-- PROBLEM REQUIREMENTS --
Please give the data again in full, precisely as it is written.

-- DATA PROVIDED --
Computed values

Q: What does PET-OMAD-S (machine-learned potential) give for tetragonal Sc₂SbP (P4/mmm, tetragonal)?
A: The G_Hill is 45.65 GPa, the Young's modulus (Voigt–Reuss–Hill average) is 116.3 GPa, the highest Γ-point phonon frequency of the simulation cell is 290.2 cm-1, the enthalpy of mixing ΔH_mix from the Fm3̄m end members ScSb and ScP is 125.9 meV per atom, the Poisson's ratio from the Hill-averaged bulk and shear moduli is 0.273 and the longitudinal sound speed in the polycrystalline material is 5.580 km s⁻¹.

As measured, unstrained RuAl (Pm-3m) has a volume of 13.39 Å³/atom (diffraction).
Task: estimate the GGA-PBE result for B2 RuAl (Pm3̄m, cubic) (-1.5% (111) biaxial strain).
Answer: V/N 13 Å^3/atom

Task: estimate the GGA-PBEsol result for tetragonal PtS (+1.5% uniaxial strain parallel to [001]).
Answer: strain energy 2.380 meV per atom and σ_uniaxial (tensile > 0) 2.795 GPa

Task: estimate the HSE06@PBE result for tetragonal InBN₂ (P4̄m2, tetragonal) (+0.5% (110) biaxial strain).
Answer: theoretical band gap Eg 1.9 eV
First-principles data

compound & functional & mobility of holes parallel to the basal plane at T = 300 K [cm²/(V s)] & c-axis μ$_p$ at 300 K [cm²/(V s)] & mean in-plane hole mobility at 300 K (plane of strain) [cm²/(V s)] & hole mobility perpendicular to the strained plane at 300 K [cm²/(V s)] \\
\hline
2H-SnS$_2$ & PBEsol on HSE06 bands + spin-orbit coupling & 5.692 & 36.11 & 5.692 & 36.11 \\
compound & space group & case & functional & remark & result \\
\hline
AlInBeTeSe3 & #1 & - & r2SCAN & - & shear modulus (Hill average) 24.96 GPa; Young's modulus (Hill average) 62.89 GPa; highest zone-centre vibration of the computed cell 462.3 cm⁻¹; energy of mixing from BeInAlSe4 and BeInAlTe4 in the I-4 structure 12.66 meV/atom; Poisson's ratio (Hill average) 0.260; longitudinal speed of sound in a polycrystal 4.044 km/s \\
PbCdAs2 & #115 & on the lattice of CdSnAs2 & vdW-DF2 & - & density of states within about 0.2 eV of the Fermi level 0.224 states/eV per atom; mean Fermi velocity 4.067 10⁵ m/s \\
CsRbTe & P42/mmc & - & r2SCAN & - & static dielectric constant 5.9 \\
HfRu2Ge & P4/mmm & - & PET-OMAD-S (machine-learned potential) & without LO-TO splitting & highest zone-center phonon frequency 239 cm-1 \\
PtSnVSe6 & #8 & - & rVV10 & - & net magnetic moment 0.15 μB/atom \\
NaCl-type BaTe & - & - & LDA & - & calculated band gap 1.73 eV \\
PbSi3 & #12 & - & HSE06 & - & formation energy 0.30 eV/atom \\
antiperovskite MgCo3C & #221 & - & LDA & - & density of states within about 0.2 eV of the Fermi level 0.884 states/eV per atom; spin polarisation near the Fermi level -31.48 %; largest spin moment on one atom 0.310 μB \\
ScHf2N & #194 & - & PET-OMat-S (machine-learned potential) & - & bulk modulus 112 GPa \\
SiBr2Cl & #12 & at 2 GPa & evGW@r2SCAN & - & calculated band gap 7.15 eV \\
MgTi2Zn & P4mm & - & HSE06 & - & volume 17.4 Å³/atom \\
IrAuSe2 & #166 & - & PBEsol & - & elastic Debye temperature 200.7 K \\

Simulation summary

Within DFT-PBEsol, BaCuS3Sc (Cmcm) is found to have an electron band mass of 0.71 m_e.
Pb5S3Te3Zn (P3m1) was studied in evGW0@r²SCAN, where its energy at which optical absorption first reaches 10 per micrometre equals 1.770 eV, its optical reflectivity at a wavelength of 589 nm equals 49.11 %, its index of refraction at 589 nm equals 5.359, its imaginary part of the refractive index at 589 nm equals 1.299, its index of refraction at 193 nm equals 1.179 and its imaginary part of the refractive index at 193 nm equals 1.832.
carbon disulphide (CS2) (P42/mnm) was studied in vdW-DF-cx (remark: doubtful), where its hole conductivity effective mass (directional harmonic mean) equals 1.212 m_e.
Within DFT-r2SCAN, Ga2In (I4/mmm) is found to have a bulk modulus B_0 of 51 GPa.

-- YOUR SOLUTION --
Computed values

Q: What does PET-OMAD-S (machine-learned potential) give for tetragonal Sc₂SbP (P4/mmm, tetragonal)?
A: The G_Hill is 45.65 GPa, the Young's modulus (Voigt–Reuss–Hill average) is 116.3 GPa, the highest Γ-point phonon frequency of the simulation cell is 290.2 cm-1, the enthalpy of mixing ΔH_mix from the Fm3̄m end members ScSb and ScP is 125.9 meV per atom, the Poisson's ratio from the Hill-averaged bulk and shear moduli is 0.273 and the longitudinal sound speed in the polycrystalline material is 5.580 km s⁻¹.

As measured, unstrained RuAl (Pm-3m) has a volume of 13.39 Å³/atom (diffraction).
Task: estimate the GGA-PBE result for B2 RuAl (Pm3̄m, cubic) (-1.5% (111) biaxial strain).
Answer: V/N 13 Å^3/atom

Task: estimate the GGA-PBEsol result for tetragonal PtS (+1.5% uniaxial strain parallel to [001]).
Answer: strain energy 2.380 meV per atom and σ_uniaxial (tensile > 0) 2.795 GPa

Task: estimate the HSE06@PBE result for tetragonal InBN₂ (P4̄m2, tetragonal) (+0.5% (110) biaxial strain).
Answer: theoretical band gap Eg 1.9 eV
First-principles data

compound & functional & mobility of holes parallel to the basal plane at T = 300 K [cm²/(V s)] & c-axis μ$_p$ at 300 K [cm²/(V s)] & mean in-plane hole mobility at 300 K (plane of strain) [cm²/(V s)] & hole mobility perpendicular to the strained plane at 300 K [cm²/(V s)] \\
\hline
2H-SnS$_2$ & PBEsol on HSE06 bands + spin-orbit coupling & 5.692 & 36.11 & 5.692 & 36.11 \\
compound & space group & case & functional & remark & result \\
\hline
AlInBeTeSe3 & #1 & - & r2SCAN & - & shear modulus (Hill average) 24.96 GPa; Young's modulus (Hill average) 62.89 GPa; highest zone-centre vibration of the computed cell 462.3 cm⁻¹; energy of mixing from BeInAlSe4 and BeInAlTe4 in the I-4 structure 12.66 meV/atom; Poisson's ratio (Hill average) 0.260; longitudinal speed of sound in a polycrystal 4.044 km/s \\
PbCdAs2 & #115 & on the lattice of CdSnAs2 & vdW-DF2 & - & density of states within about 0.2 eV of the Fermi level 0.224 states/eV per atom; mean Fermi velocity 4.067 10⁵ m/s \\
CsRbTe & P42/mmc & - & r2SCAN & - & static dielectric constant 5.9 \\
HfRu2Ge & P4/mmm & - & PET-OMAD-S (machine-learned potential) & without LO-TO splitting & highest zone-center phonon frequency 239 cm-1 \\
PtSnVSe6 & #8 & - & rVV10 & - & net magnetic moment 0.15 μB/atom \\
NaCl-type BaTe & - & - & LDA & - & calculated band gap 1.73 eV \\
PbSi3 & #12 & - & HSE06 & - & formation energy 0.30 eV/atom \\
antiperovskite MgCo3C & #221 & - & LDA & - & density of states within about 0.2 eV of the Fermi level 0.884 states/eV per atom; spin polarisation near the Fermi level -31.48 %; largest spin moment on one atom 0.310 μB \\
ScHf2N & #194 & - & PET-OMat-S (machine-learned potential) & - & bulk modulus 112 GPa \\
SiBr2Cl & #12 & at 2 GPa & evGW@r2SCAN & - & calculated band gap 7.15 eV \\
MgTi2Zn & P4mm & - & HSE06 & - & volume 17.4 Å³/atom \\
IrAuSe2 & #166 & - & PBEsol & - & elastic Debye temperature 200.7 K \\

Simulation summary

Within DFT-PBEsol, BaCuS3Sc (Cmcm) is found to have an electron band mass of 0.71 m_e.
Pb5S3Te3Zn (P3m1) was studied in evGW0@r²SCAN, where its energy at which optical absorption first reaches 10 per micrometre equals 1.770 eV, its optical reflectivity at a wavelength of 589 nm equals 49.11 %, its index of refraction at 589 nm equals 5.359, its imaginary part of the refractive index at 589 nm equals 1.299, its index of refraction at 193 nm equals 1.179 and its imaginary part of the refractive index at 193 nm equals 1.832.
carbon disulphide (CS2) (P42/mnm) was studied in vdW-DF-cx (remark: doubtful), where its hole conductivity effective mass (directional harmonic mean) equals 1.212 m_e.
Within DFT-r2SCAN, Ga2In (I4/mmm) is found to have a bulk modulus B_0 of 51 GPa.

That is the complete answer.